Gareth Southgate is still weighing up where to play Bellingham during the Euros and the truth is that he excels all over the pitch. Ancelotti deserves much credit for playing him further forward when he arrived at Madrid and unlocking the goalscoring form that took the league by storm. But latterly, he has moved into a slightly more defensive role.
‘This season,’ Ancelotti said in an interview with the Times last week, ‘we did really well at the beginning, Bellingham scored a lot of goals, but then in one match with Atletico Madrid they scored three goals from crosses because the right side was not covered.
‘So we changed and put Bellingham to help defensively inside. We adapt without making the players uncomfortable. Vinicius does not want to play inside, so I won’t force him to play inside.

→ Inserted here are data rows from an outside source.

DFT results

- Si(001) surface with a 2×1 surface unit cell and Cl termination, reaction PH3(g) + Cl* → PH2* + HCl(g) (exchange with a surface group; the two bonds swap partners) at a surface Si atom, surface supercell of 2.36 nm²: RPBE//r²SCAN+rVV10 (remark: not checked against measurements; includes a rearrangement after desorption) desorption energy of the gas-phase product -1.06 eV
- fluorine-covered α-cristobalite SiO2(101) at 4.9 F atoms/nm², etch step (*O)2SiF2 + HF(g) + HF(g) → (*O)SiF3 + *OH + HF(g) (HF breaking the Si-O back bond, with a second HF as the proton's relay; once the site has reacted with 1 HF), in-plane cell area of 1.63 nm²: r²SCAN+rVV10 (remark: not checked against measurements; a better way to the gas may need less) desorption energy E_des of the volatile product 0.29 eV
- Si(001) surface with a 2×1 surface unit cell and Cl termination, reaction SiH4(g) + Cl* → H* + SiH3Cl(g) (exchange with a surface group; the two bonds swap partners) at a surface Ge atom next to Ge, surface supercell of 2.36 nm²: RPBE//r²SCAN+rVV10 (remark: not checked against measurements; includes a rearrangement after desorption; other bonds change too) desorption energy of the gas-phase product -1.07 eV
- (0001)-oriented β-Si3N4 covered by OH and NH species at respective areal densities of 6.0 and 6.0 per nm², etch step (*N)2SiF2 + HF(g) + NH3(g) → (*N)SiF3 + *NH + NH3(g) (HF breaking the Si-N back bond, with NH3 as the proton's relay; once the site has reacted with 1 HF; the site also has a dative bond to *NH2), in-plane cell area of 1.50 nm²: HSE06-D3(BJ)//r²SCAN+rVV10 (remark: not checked against measurements; a better way to the gas may need less; the surface is metastable, as it has a lower form) desorption energy E_des of the volatile product 0.62 eV
- hydroxylated m-HfO2(-111) with 2.3 terminal OH and 2.3 μ-OH per nm², etch step *Hf + *OH + HCl(g) → *Hf-Cl + H2O(g) (HCl turning OH into H2O), cell area 1.31 nm²: rev-vdW-DF2//r²SCAN+rVV10 (remark: not checked against measurements; a better way to the gas may need less; other bonds change too) desorption energy of the volatile product 2.79 eV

Computed values

## bare Cu(111) versus amorphous SiO2 with 4.1 OH per nm², initial uptake of RuO4 after the inhibitor trimethoxy(phenyl)silane (100 Pa; a layer with a one-molecule gap in each cell wherever it stays), precursor at 10 Pa
transition-state theory on optB88-vdW//r2SCAN+rVV10 (no better than guessing on published processes) results
remark: r2SCAN+rVV10 missed its lab check on sticking probabilities; first steps on ideal surfaces, not a film's selectivity; one patch of a glass that a learned potential made; the slab has a lower form; this approach missed its lab check on selectivity; uptake on Cu(111) may be too high
log10 of the uptake rate ratio of Cu(111) to SiO2 at 250 °C: 7.8
log10 of the uptake rate ratio of Cu(111) to SiO2 at 350 °C: 7.1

Calculated properties

1. Sc3IrGa3Si2 (space group P-62m, hexagonal): r2SCAN permittivity at 633 nm (ε1) 13, permittivity at 633 nm (ε2) 20
2. ScNb2B4 (space group Immm): r2SCAN electrons per atom (filled shells, Sc 3d) 1.9, band centre from the Fermi level (filled shells, Sc 3d) -2.82 eV, electrons per atom (filled shells, Nb 4d) 4.0, band centre from the Fermi level (filled shells, Nb 4d) -2.66 eV, electrons per atom (filled shells, B 2p) 2.5, band centre from the Fermi level (filled shells, B 2p) -3.89 eV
DFT results

With r2SCAN meta-GGA, we obtain for a Ba_Y center (site 1 of 3) in Y3ScO6 in R3 (1 in 9) a computed maximum gap around the Fermi energy of 4.767 eV and a computed gap between the highest occupied and lowest unoccupied levels of 0.000 eV.
With DFT-LDA, we obtain for a Tl_Ge center (site 1 of 2) in ScGe2SbTe5 in P3m1 (12.5% Tl) a computed maximum gap around the Fermi energy of 0.266 eV and a computed gap between the highest occupied and lowest unoccupied levels of 0.000 eV.
Calculations on a neutral Zr_Pb center (site 1 of 2) in Pb3ZrTi2O9 in Pmm2 (30-atom cell) with BLYP yield a computed maximum gap around the Fermi energy of 2.742 eV and a computed gap between the highest occupied and lowest unoccupied levels of 0.000 eV.
With HSEsol, we obtain for baddeleyite-type TiO2 in P21/c a computed maximum gap around the Fermi energy of 3.722 eV and a computed gap between the highest occupied and lowest unoccupied levels of 3.722 eV. In experiments on TiO2 (tetragonal), the band gap is 3.05 eV.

He doesn’t show his best quality there, so I have to give him freedom.’
So Bellingham is doing his job for the team. He is adapting. He is about the guts as well as the glory. At this stage of the season, he is the favourite to win the Ballon d’Or. If that happens — and much may depend on how he and England perform at the Euros — he would be the first English player to claim the honour since Michael Owen in 2001.
For now, all that matters is the Champions League final. When Real Madrid win titles, they are celebrated by players and tens of thousands of fans at the Plaza de Cibeles, near the Prado Museum, at a monument depicting the goddess Cibeles riding in a chariot puled by two lions.

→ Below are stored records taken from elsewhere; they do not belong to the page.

Computed values

formula	space group	case	theory	result
C13H14CdCl2N2	P2/c	-	HSE06	calculated band gap 3.83 eV
NH4FeMo2O8	Pnma	-	r2SCAN+U	mean Bader charge (N) -1.15 e; mean Bader charge (H) 0.50 e; mean Bader charge (Fe) 2.04 e; mean Bader charge (Mo) 2.78 e; mean Bader charge (O) -1.06 e
NiTbBC	P4/nmm	-	r2SCAN	electrons per atom (filled shells, Tb 5d) 1.9; electrons per atom (filled shells, Ni 3d) 8.8; band centre from the Fermi level (filled shells, Ni 3d) -2.32 eV; electrons per atom (filled shells, B 2p) 2.6; electrons per atom (filled shells, C 2p) 3.3; band centre from the Fermi level (filled shells, C 2p) -2.83 eV
Ni3OF5	P1	-	HSE06	calculated band gap 2.81 eV
Co2TaZr2	Immm	-	r2SCAN	bulk modulus 165 GPa
Ni6SiAs	P4/mmm	-	r2SCAN	bulk modulus 221 GPa
Hg6AgF12	R-3	-	r2SCAN	resistivity times mean free path along worst axis 60.0 ×10⁻¹⁶ Ω m²
Rh3Y2Ge	R-3m	-	r2SCAN	formation energy -0.93 eV per atom
Al3Ti4Hf2C3	C2/c	-	r2SCAN	mean Bader charge (Hf) 1.66 e; mean Bader charge (Ti) 1.42 e; mean Bader charge (Al) -0.88 e; mean Bader charge (C) -2.12 e
Au3O4	P21/c	-	r2SCAN	magnetic moment 0.08 μB per atom
TaLaSr2O6	P21/c	-	r2SCAN shifted to the HSE06 gap	refractive index at long wavelengths 1.97; electronic permittivity 3.87; refractive index at 589 nm 2.01; birefringence at long wavelengths 0.015; birefringence at 589 nm 0.016; Abbe number 37
SnInPt5	P4/mmm	-	r2SCAN	elastic constant (C11) 249 GPa; elastic constant (C12) 166 GPa; elastic constant (C13) 161 GPa; elastic constant (C33) 244 GPa; elastic constant (C44) 78.1 GPa; elastic constant (C66) 95.9 GPa
C12H8MnN2O4	C2/c	-	r2SCAN+rVV10	elastic constant (C44) 0.8 GPa; elastic constant (C55) 22.7 GPa; elastic constant (C66) 16.3 GPa; elastic constant (C15) 5.8 GPa; elastic constant (C25) -2.3 GPa; elastic constant (C35) 15.3 GPa
Ca3Co4Si4	I-43m	-	r2SCAN	interband ε2 (0.5 eV) 51; interband ε2 (0.75 eV) 15; interband ε2 (1 eV) 36; interband ε2 (1.25 eV) 19; interband ε2 (1.5 eV) 12; interband ε2 (2 eV) 15
BiSn3In3	P-1	119Sn nuclear gamma resonance (NGR) spectrum	r2SCAN	mean isomer shift against CaSnO3 or SnO2 2.60 mm/s
Os2K4OCl10	I4/mmm	-	r2SCAN+rVV10	electrons per atom (filled shells, K 3p) 6.0; band centre from the valence band top (filled shells, K 3p) -12.81 eV; electrons per atom (filled shells, Os 5d) 6.0; band centre from the valence band top (filled shells, Os 5d) -2.96 eV; electrons per atom (filled shells, O 2p) 4.6; band centre from the valence band top (filled shells, O 2p) -6.90 eV
ZrK2O3	Pnma	-	r2SCAN	elastic constant (C44) 19.8 GPa; elastic constant (C55) 30.4 GPa; elastic constant (C66) 16.2 GPa
Mo3SCl7	P3m1	-	r2SCAN+U+rVV10 shifted to the HSE06 gap	refractive index at long wavelengths 2.17; electronic permittivity 4.70; refractive index at 589 nm 2.28; birefringence at long wavelengths 0.125; birefringence at 589 nm 0.159; onset of direct absorption at 1 per μm 2.94 eV
IrNi2Cr	Pmm2	-	r2SCAN	mean Bader basin volume (Cr) 9.4 Å³; mean Bader basin volume (Ni) 11.0 Å³; mean Bader basin volume (Ir) 16.5 Å³
NbNpRbO6	Imma	-	r2SCAN	volume 17.1 Å³ per atom
AgVBr4	C2/c	-	r2SCAN+U+rVV10	site moments (V) 1.90 μB
CsO3	P21/c	-	r2SCAN	bulk over shear modulus 2.26; longitudinal sound speed 2.62 km/s; transverse sound speed 1.38 km/s; mean sound speed 1.55 km/s; Debye temperature 168 K; minimum lattice thermal conductivity 0.40 W/(m K)
MnAgF4	P21/c	-	r2SCAN+U shifted to the HSE06 gap	refractive index at 589 nm (along c) 1.76; refractive index at 589 nm (along b) 1.80; refractive index at 589 nm (perpendicular to the bc plane) 1.93
C7H16AgB11N4	P-1	-	r2SCAN+rVV10	formation energy -0.01 eV per atom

A few weeks ago, Bellingham delighted the legions of Real supporters there by addressing them in Spanish to celebrate winning La Liga. Preparations are under way for a quick return if Madrid win the Champions League.
Carlo Ancelotti adapted Bellingham’s role to make him more defensive and he is doing the job
If he wins the Ballon d’Or, he will be the first Englishman to do so since Michael Owen in 2001
‘I always imagined myself winning trophies with these amazing players,’ Bellingham said at Monday’s media day. ‘When you have that sort of quality, the expectation has to be to win.’
For England’s wunderkind, Real Madrid’s pantheon awaits.